A Rainy Night in Soho

Thoughts on songs and Shane MacGowan...

You’re about to hear a lot about Shane MacGowan.

Partly because tomorrow is December 1st, and, for me anyway, the only thing that really redeems Christmas is the opportunity to hear 'A Fairytale of New York'.

Partly, because he’s just died.

I think it would be presumptuous of me to write some sort of Shane MacGowan obituary.

Mainly because I don’t know anything about him personally that I didn’t learn from the Johnny Depp-produced documentary Crock of Gold: A Few Rounds with Shane MacGowan (which came out a few years ago and is an incredible watch).
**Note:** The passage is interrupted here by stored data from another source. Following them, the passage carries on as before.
Output of a DFT surrogate for materials that may not exist (not first-principles results)

Task: estimate the ML-r²SCAN+rVV10 result for Na2Ba3Be3 (P63/mcm).
Answer: B0 11.9 GPa

Q: What does ML-r²SCAN give for cubic CuLa4P3 (Pm-3m)?
A: The B0 is 74 GPa.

crystal & space group & functional & S-wave velocity VS [km s⁻¹] \\
\hline
Ba2InGa3Ge4 & P-4m2 & ML-r2SCAN & 1.85 \\
BaPtAl6 & P4/mmm & ML-r2SCAN & 3.13 \\
Hf2CrPd & P4/mmm & ML-r2SCAN & 2.11 \\
CaH4Se4O6 & I222 & ML-r2SCAN & 2.11 \\
Li3In(BO3)2 & P21/c & ML-r2SCAN & 3.63 \\
Br3Pt4Ba4 & I-42m & ML-r2SCAN & 1.50 \\
CrPd6Ge & P4/mmm & ML-r2SCAN & 2.14 \\
LaMgAgSi & F-43m & ML-r2SCAN & 2.23 \\
GdCo12B6 & R-3m & ML-r2SCAN & 3.81 \\
ScHfPt2Ru2Si2 & P-4m2 & ML-r2SCAN & 2.47 \\
Y9Si10Tc3Pt3 & Pnma & ML-r2SCAN & 3.25 \\
Ba3Y6Te4S8 & Pca21 & ML-r2SCAN+rVV10 & 2.49 \\
Sc3Y2S & C2/m & ML-r2SCAN+rVV10 & 2.86 \\
Ba7InBi2Pb5O6 & I4/mmm & ML-r2SCAN+rVV10 & 1.74 \\
BiScTe2 & R-3m & ML-r2SCAN & 1.59 \\
TlLiC2H4S2O6 & P21 & ML-r2SCAN & 1.53 \\
Nb2FeSi4 & Amm2 & ML-r2SCAN & 4.57 \\
Ba2Cd3Ag2Sb4Pt3 & P-4m2 & ML-r2SCAN+rVV10 & 1.65 \\
Mg7GaCuAg7 & P4/mmm & ML-r2SCAN & 2.20 \\
Cr8P4S3 & C2/m & ML-r2SCAN & 3.61 \\
TiBiAs3O11 & P21/c & ML-r2SCAN & 2.79 \\
OsCu2Au3 & P4/mmm & ML-r2SCAN & 1.63 \\
LaHf2MgAu2 & P-3m1 & ML-r2SCAN & 1.85 \\
La5In4Ga6Pd20 & Cccm & ML-r2SCAN & 2.03 \\
WMn4Ga3 & P4/mmm & ML-r2SCAN & 2.68 \\
Ho2Pt17C3 & P-4m2 & ML-r2SCAN & 1.77 \\
Ba2Ag4ZnO3 & P-4m2 & ML-r2SCAN & 1.68 \\
CaSr3Ag4 & P4/mmm & ML-r2SCAN & 1.67 \\
CsSbTe2 & P21/c & ML-r2SCAN+rVV10 & 1.159 \\
CrCo3Ni4 & I4/mmm & ML-r2SCAN & 3.43 \\
MnSnF6 & R-3 & ML-r2SCAN+U & 2.22 \\
VAu3 & I4/mmm & ML-r2SCAN & 1.71 \\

Estimates, from a fitted model

Columns: ML-estimated band gap [electron volts]; ML-estimated highest optical phonon frequency [cm⁻¹]; ML-estimated Debye temperature θ_D [kelvin]; ML-estimated formation enthalpy [eV/atom]
Cd2AgS3 is 1.89 330 202 -0.55
monoclinic Ba3Ta1.7Se9P0.3 (P21/c) is 1.60 340 167 -1.39
Sr2PbO2Cu2Se2 is 1.66 470 223 -1.57
BiSCl0.06I0.94 is 1.59 290 139 -0.41
monoclinic cesium hydrosulfide (P21/m) is 4.47 2300 146 -0.93
Cu0.98Ag0.02TlSe4 is 1.02 260 170 -0.17
Cs2Mo2Pb0.96Ba0.04O8 is 3.61 910 190 -2.05
SiPAsS2 is 1.77 600 229 -0.46
In0.9Ga0.1As0.8P0.2 is 0.69 320 257 -0.31
CdN6 is 4.37 2200 245 0.57
Sr3CeGeIO2 is 1.07 440 242 -2.29
Tl3ScTa2S11 is 1.57 470 183 -0.86
CsCeCdSe2.95Te0.05 is 2.36 220 157 -1.62
Ce3Co2O8 is 1.83 610 398 -2.91
K3B1.04Sb0.96Br9 is 2.73 540 122 -1.21
As0.6P0.4 is 0.21 390 258 -0.02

I feel moved to write a bit about him though, because of the joy he’s inadvertently brought me for the past 20 years or so.

He didn’t mean to.

I’m sure, if we ever met, he’d probably think I was exactly the sort of bourgeois English tosser he generally had nothing but contempt for.
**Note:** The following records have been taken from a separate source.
Neural-network predictions for real and hypothetical materials (not first-principles results).

| Crystal | Space group | System | Theory | Remark | Result |
|---|---|---|---|---|---|
| TiSi on ZnS(110) | - | - | ML-DFT-r2SCAN | - | interface energy per unit area 0.36 J m⁻² |
| CaHfPdF10 | C2/c, no. 15 | - | ML-DFT-r2SCAN | - | high-frequency relative permittivity 2.46 |
| Ca2MgV2CuBr2O8 | P-1 | - | ML-DFT-HSE06 | - | high-frequency relative permittivity 3.61 |
| IrMoTeO6 | P21212, no. 18 | - | ML-r2SCAN+U+rVV10 | without LO-TO splitting | highest phonon wavenumber at q = 0 (without LO–TO splitting) 908 cm^-1 |
| Zr2SnSe5 | Cm, no. 8 | - | ML-r2SCAN+rVV10 | - | shear modulus G 18.4 GPa |
| (001) MgAgAl surface | P4/nmm, no. 129 | - | ML-DFT-r2SCAN | - | work function Φ 3.62 eV |
| amorphous Si65Zr30Ni5 oxide | - | - | ML-DFT-r2SCAN | a learned potential made the glass | static k value 7.24 |
| (100) Ba2Sr(BO3)2 surface | C2/m, no. 12 | from the bulk band edges | ML-DFT-HSE06 | - | E_vac − E_VBM 5.61 eV |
a-La<sub>0.6</sub>Si<sub>0.4</sub>O<sub>1.7</sub> gate dielectric on GaSb by ML-r2SCAN with hybrid band edges (remark: a learned potential made the glass; this method failed a lab check) -> conduction-band offset ΔE<sub>c</sub> (La<sub>0.6</sub>Si<sub>0.4</sub>O<sub>1.7</sub> minus GaSb) 2.89 eV
a-B<sub>0.8</sub>Ba<sub>0.2</sub>O<sub>1.4</sub> gate dielectric on GaN by ML-r2SCAN with hybrid band edges (remark: a learned potential made the glass; this method failed a lab check) -> conduction-band offset ΔE<sub>c</sub> (B<sub>0.8</sub>Ba<sub>0.2</sub>O<sub>1.4</sub> minus GaN) 3.34 eV
a-Pr<sub>0.6</sub>Y<sub>0.4</sub>O<sub>1.29</sub>N<sub>0.14</sub> gate dielectric on 4H-SiC by ML-r2SCAN with hybrid band edges (remark: a learned potential made the glass; this method failed a lab check; 4f levels left out) -> conduction-band offset ΔE<sub>c</sub> (Pr<sub>0.6</sub>Y<sub>0.4</sub>O<sub>1.29</sub>N<sub>0.14</sub> minus 4H-SiC) -0.12 eV
a-Ga<sub>0.8</sub>Zr<sub>0.2</sub>O<sub>0.97</sub>N<sub>0.42</sub> gate dielectric on ML WS<sub>2</sub> by ML-r2SCAN with hybrid band edges (remark: a learned potential made the glass; this method failed a lab check) -> conduction-band offset ΔE<sub>c</sub> (Ga<sub>0.8</sub>Zr<sub>0.2</sub>O<sub>0.97</sub>N<sub>0.42</sub> minus WS<sub>2</sub>) 0.31 eV
a-Hf<sub>2</sub>La<sub>2</sub>O<sub>7</sub> gate dielectric on 4H-SiC by ML-r2SCAN with hybrid band edges (remark: a learned potential made the glass; this method failed a lab check) -> conduction-band offset ΔE<sub>c</sub> (Hf<sub>2</sub>La<sub>2</sub>O<sub>7</sub> minus 4H-SiC) 0.54 eV
a-Hf<sub>0.6</sub>Y<sub>0.4</sub>O<sub>1.54</sub>N<sub>0.17</sub> gate dielectric on 4H-SiC by ML-r2SCAN with hybrid band edges (remark: a learned potential made the glass; this method failed a lab check) -> conduction-band offset ΔE<sub>c</sub> (Hf<sub>0.6</sub>Y<sub>0.4</sub>O<sub>1.54</sub>N<sub>0.17</sub> minus 4H-SiC) 0.42 eV
amorphous Sm0.9Ta0.1O1.6 on monolayer WS2 by ML-r2SCAN with hybrid band edges (remark: a learned potential made the glass; this method failed a lab check; 4f levels left out) -> conduction-band offset ΔE<sub>c</sub> (Sm<sub>0.9</sub>Ta<sub>0.1</sub>O<sub>1.6</sub> minus WS<sub>2</sub>) 2.97 eV
a-PrYO<sub>3</sub> gate dielectric on ML WS<sub>2</sub> by ML-r2SCAN with hybrid band edges (remark: a learned potential made the glass; this method failed a lab check; 4f levels left out) -> conduction-band offset ΔE<sub>c</sub> (PrYO<sub>3</sub> minus WS<sub>2</sub>) 3.25 eV
a-Lu<sub>0.8</sub>Be<sub>0.2</sub>O<sub>1.4</sub> gate dielectric on GaN by ML-r2SCAN with hybrid band edges (remark: a learned potential made the glass; this method failed a lab check) -> conduction-band offset ΔE<sub>c</sub> (Lu<sub>0.8</sub>Be<sub>0.2</sub>O<sub>1.4</sub> minus GaN) 1.53 eV
a-Zr<sub>0.7</sub>Si<sub>0.3</sub>O<sub>1.45</sub>N<sub>0.36</sub> gate dielectric on InGaAs<sub>2</sub> by ML-r2SCAN with hybrid band edges (remark: a learned potential made the glass; this method failed a lab check) -> conduction-band offset ΔE<sub>c</sub> (Zr<sub>0.7</sub>Si<sub>0.3</sub>O<sub>1.45</sub>N<sub>0.36</sub> minus InGaAs<sub>2</sub>) 2.35 eV
a-Tm<sub>0.6</sub>Ta<sub>0.4</sub>O<sub>1.9</sub> gate dielectric on InGaAs<sub>2</sub> by ML-r2SCAN with hybrid band edges (remark: a learned potential made the glass; this method failed a lab check; 4f levels left out) -> conduction-band offset ΔE<sub>c</sub> (Tm<sub>0.6</sub>Ta<sub>0.4</sub>O<sub>1.9</sub> minus InGaAs<sub>2</sub>) 2.64 eV
a-Ge<sub>0.8</sub>Sc<sub>0.2</sub>O<sub>1.63</sub>N<sub>0.18</sub> gate dielectric on ML WSe<sub>2</sub> by ML-r2SCAN with hybrid band edges (remark: a learned potential made the glass; this method failed a lab check) -> conduction-band offset ΔE<sub>c</sub> (Ge<sub>0.8</sub>Sc<sub>0.2</sub>O<sub>1.63</sub>N<sub>0.18</sub> minus WSe<sub>2</sub>) 0.05 eV
amorphous BScO3 on Ge by ML-r2SCAN with hybrid band edges (remark: a learned potential made the glass; this method failed a lab check) -> conduction-band offset ΔE<sub>c</sub> (BScO<sub>3</sub> minus Ge) 3.41 eV
a-Ti<sub>0.5</sub>Y<sub>0.5</sub>O<sub>1.27</sub>N<sub>0.32</sub> gate dielectric on 4H-SiC by ML-r2SCAN with hybrid band edges (remark: a learned potential made the glass; this method failed a lab check) -> conduction-band offset ΔE<sub>c</sub> (Ti<sub>0.5</sub>Y<sub>0.5</sub>O<sub>1.27</sub>N<sub>0.32</sub> minus 4H-SiC) -0.46 eV
a-B<sub>0.8</sub>Ba<sub>0.2</sub>O<sub>1.4</sub> gate dielectric on SiGe by ML-r2SCAN with hybrid band edges (remark: a learned potential made the glass; this method failed a lab check) -> conduction-band offset ΔE<sub>c</sub> (B<sub>0.8</sub>Ba<sub>0.2</sub>O<sub>1.4</sub> minus SiGe) 3.03 eV
a-Si<sub>0.6</sub>Ti<sub>0.4</sub>O<sub>2</sub> gate dielectric on Ga<sub>2</sub>AsP by ML-r2SCAN with hybrid band edges (remark: a learned potential made the glass; this method failed a lab check) -> conduction-band offset ΔE<sub>c</sub> (Si<sub>0.6</sub>Ti<sub>0.4</sub>O<sub>2</sub> minus Ga<sub>2</sub>AsP) 1.25 eV
amorphous Ta0.6Ge0.4O2.3 on InGaAs2 by ML-r2SCAN with hybrid band edges (remark: a learned potential made the glass; this method failed a lab check) -> conduction-band offset ΔE<sub>c</sub> (Ta<sub>0.6</sub>Ge<sub>0.4</sub>O<sub>2.3</sub> minus InGaAs<sub>2</sub>) 2.25 eV
amorphous BaSiO3 on Si by ML-r2SCAN with hybrid band edges (remark: a learned potential made the glass; this method failed a lab check) -> conduction-band offset ΔE<sub>c</sub> (BaSiO<sub>3</sub> minus Si) 1.97 eV
a-HfZrO<sub>4</sub> gate dielectric on Ge by ML-r2SCAN with hybrid band edges (remark: a learned potential made the glass; this method failed a lab check) -> conduction-band offset ΔE<sub>c</sub> (HfZrO<sub>4</sub> minus Ge) 2.37 eV
a-Al<sub>0.6</sub>Si<sub>0.4</sub>O<sub>1.7</sub> gate dielectric on 4H-SiC by ML-r2SCAN with hybrid band edges (remark: a learned potential made the glass; this method failed a lab check) -> conduction-band offset ΔE<sub>c</sub> (Al<sub>0.6</sub>Si<sub>0.4</sub>O<sub>1.7</sub> minus 4H-SiC) 1.69 eV
a-Si<sub>0.9</sub>Al<sub>0.1</sub>O<sub>1.95</sub> gate dielectric on AlGaAs<sub>2</sub> by ML-r2SCAN with hybrid band edges (remark: a learned potential made the glass; this method failed a lab check) -> conduction-band offset ΔE<sub>c</sub> (Si<sub>0.9</sub>Al<sub>0.1</sub>O<sub>1.95</sub> minus AlGaAs<sub>2</sub>) 2.91 eV
a-Sc<sub>0.6</sub>Nd<sub>0.4</sub>O<sub>1.5</sub> gate dielectric on Ge<sub>7</sub>Sn by ML-r2SCAN with hybrid band edges (remark: a learned potential made the glass; this method failed a lab check; 4f levels left out) -> conduction-band offset ΔE<sub>c</sub> (Sc<sub>0.6</sub>Nd<sub>0.4</sub>O<sub>1.5</sub> minus Ge<sub>7</sub>Sn) 3.12 eV
a-Ta<sub>0.8</sub>Si<sub>0.2</sub>O<sub>2.06</sub>N<sub>0.23</sub> gate dielectric on SiGe<sub>3</sub> by ML-r2SCAN with hybrid band edges (remark: a learned potential made the glass; this method failed a lab check) -> conduction-band offset ΔE<sub>c</sub> (Ta<sub>0.8</sub>Si<sub>0.2</sub>O<sub>2.06</sub>N<sub>0.23</sub> minus SiGe<sub>3</sub>) 1.19 eV
a-Hf<sub>0.9</sub>Sc<sub>0.1</sub>O<sub>1.95</sub> gate dielectric on InAlAs<sub>2</sub> by ML-r2SCAN with hybrid band edges (remark: a learned potential made the glass; this method failed a lab check) -> conduction-band offset ΔE<sub>c</sub> (Hf<sub>0.9</sub>Sc<sub>0.1</sub>O<sub>1.95</sub> minus InAlAs<sub>2</sub>) 1.86 eV
a-B<sub>0.6</sub>Tm<sub>0.4</sub>O<sub>1.5</sub> gate dielectric on ML WS<sub>2</sub> by ML-r2SCAN with hybrid band edges (remark: a learned potential made the glass; this method failed a lab check; 4f levels left out) -> conduction-band offset ΔE<sub>c</sub> (B<sub>0.6</sub>Tm<sub>0.4</sub>O<sub>1.5</sub> minus WS<sub>2</sub>) 2.74 eV
a-Hf<sub>0.6</sub>Sm<sub>0.4</sub>O<sub>1.8</sub> gate dielectric on ML MoS<sub>2</sub> by ML-r2SCAN with hybrid band edges (remark: a learned potential made the glass; this method failed a lab check; 4f levels left out) -> conduction-band offset ΔE<sub>c</sub> (Hf<sub>0.6</sub>Sm<sub>0.4</sub>O<sub>1.8</sub> minus MoS<sub>2</sub>) 3.03 eV
a-ErO₀.₉₁N₀.₃₉–InGaAs₂ interface by ML-r2SCAN with hybrid band edges (remark: a learned potential made the glass; this method failed a lab check; 4f levels left out) -> conduction-band offset ΔE<sub>c</sub> (Er<sub>1</sub>O<sub>0.91</sub>N<sub>0.39</sub> minus InGaAs<sub>2</sub>) 1.97 eV
a-Al<sub>0.6</sub>Er<sub>0.4</sub>O<sub>1.5</sub> gate dielectric on SiGe by ML-r2SCAN with hybrid band edges (remark: a learned potential made the glass; this method failed a lab check; 4f levels left out) -> conduction-band offset ΔE<sub>c</sub> (Al<sub>0.6</sub>Er<sub>0.4</sub>O<sub>1.5</sub> minus SiGe) 2.21 eV
a-Al<sub>0.8</sub>Ge<sub>0.2</sub>O<sub>1.16</sub>N<sub>0.29</sub> gate dielectric on 4H-SiC by ML-r2SCAN with hybrid band edges (remark: a learned potential made the glass; this method failed a lab check) -> conduction-band offset ΔE<sub>c</sub> (Al<sub>0.8</sub>Ge<sub>0.2</sub>O<sub>1.16</sub>N<sub>0.29</sub> minus 4H-SiC) 0.38 eV
a-Ba<sub>0.6</sub>La<sub>0.4</sub>O<sub>1.2</sub> gate dielectric on GaN by ML-r2SCAN with hybrid band edges (remark: a learned potential made the glass; this method failed a lab check) -> conduction-band offset ΔE<sub>c</sub> (Ba<sub>0.6</sub>La<sub>0.4</sub>O<sub>1.2</sub> minus GaN) 1.09 eV
a-Nb<sub>0.6</sub>Si<sub>0.4</sub>O<sub>1.4</sub>N<sub>0.6</sub> gate dielectric on 4H-SiC by ML-r2SCAN with hybrid band edges (remark: a learned potential made the glass; this method failed a lab check) -> conduction-band offset ΔE<sub>c</sub> (Nb<sub>0.6</sub>Si<sub>0.4</sub>O<sub>1.4</sub>N<sub>0.6</sub> minus 4H-SiC) -0.15 eV
a-LaTaO<sub>4</sub> gate dielectric on InSb by ML-r2SCAN with hybrid band edges (remark: a learned potential made the glass; this method failed a lab check) -> conduction-band offset ΔE<sub>c</sub> (LaTaO<sub>4</sub> minus InSb) 3.04 eV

And he'd probably be right.

But when I think about the most precious songs ever written - songs so powerful that I have to deliberately turn them off if they shuffle on at the wrong moment, because I know I’m not going to be able to stand half-listening to them in the gym, or whilst somebody unwittingly tries to talk to me whilst they’re playing; because, like the words of the Gospel or Van Gogh’s Starry Night they deserve nothing but hallowed reverence  - there are a few that always come to mind.

‘Thunder Road’, by Bruce Springsteen; ‘Bridge Over Troubled Water’ by Paul Simon; ‘Yesterday’ by Paul McCartney; and ‘A Rainy Night in Soho’ by Shane MacGowan.

These are the song that I have to deliberately ration - that I only listen to on special occasions; maybe once or twice a year - because I know that the day I hear one of them and it doesn’t move my soul the way it used to I’ll feel like an important part of me must have died.

A neuroscientist might tell you that music activates various brain areas associated with memory, such as the hippocampus and the pre-frontal cortex, but none of us need them to because we already know it does.

We all know that songs become inextricably linked to the moments of our lives.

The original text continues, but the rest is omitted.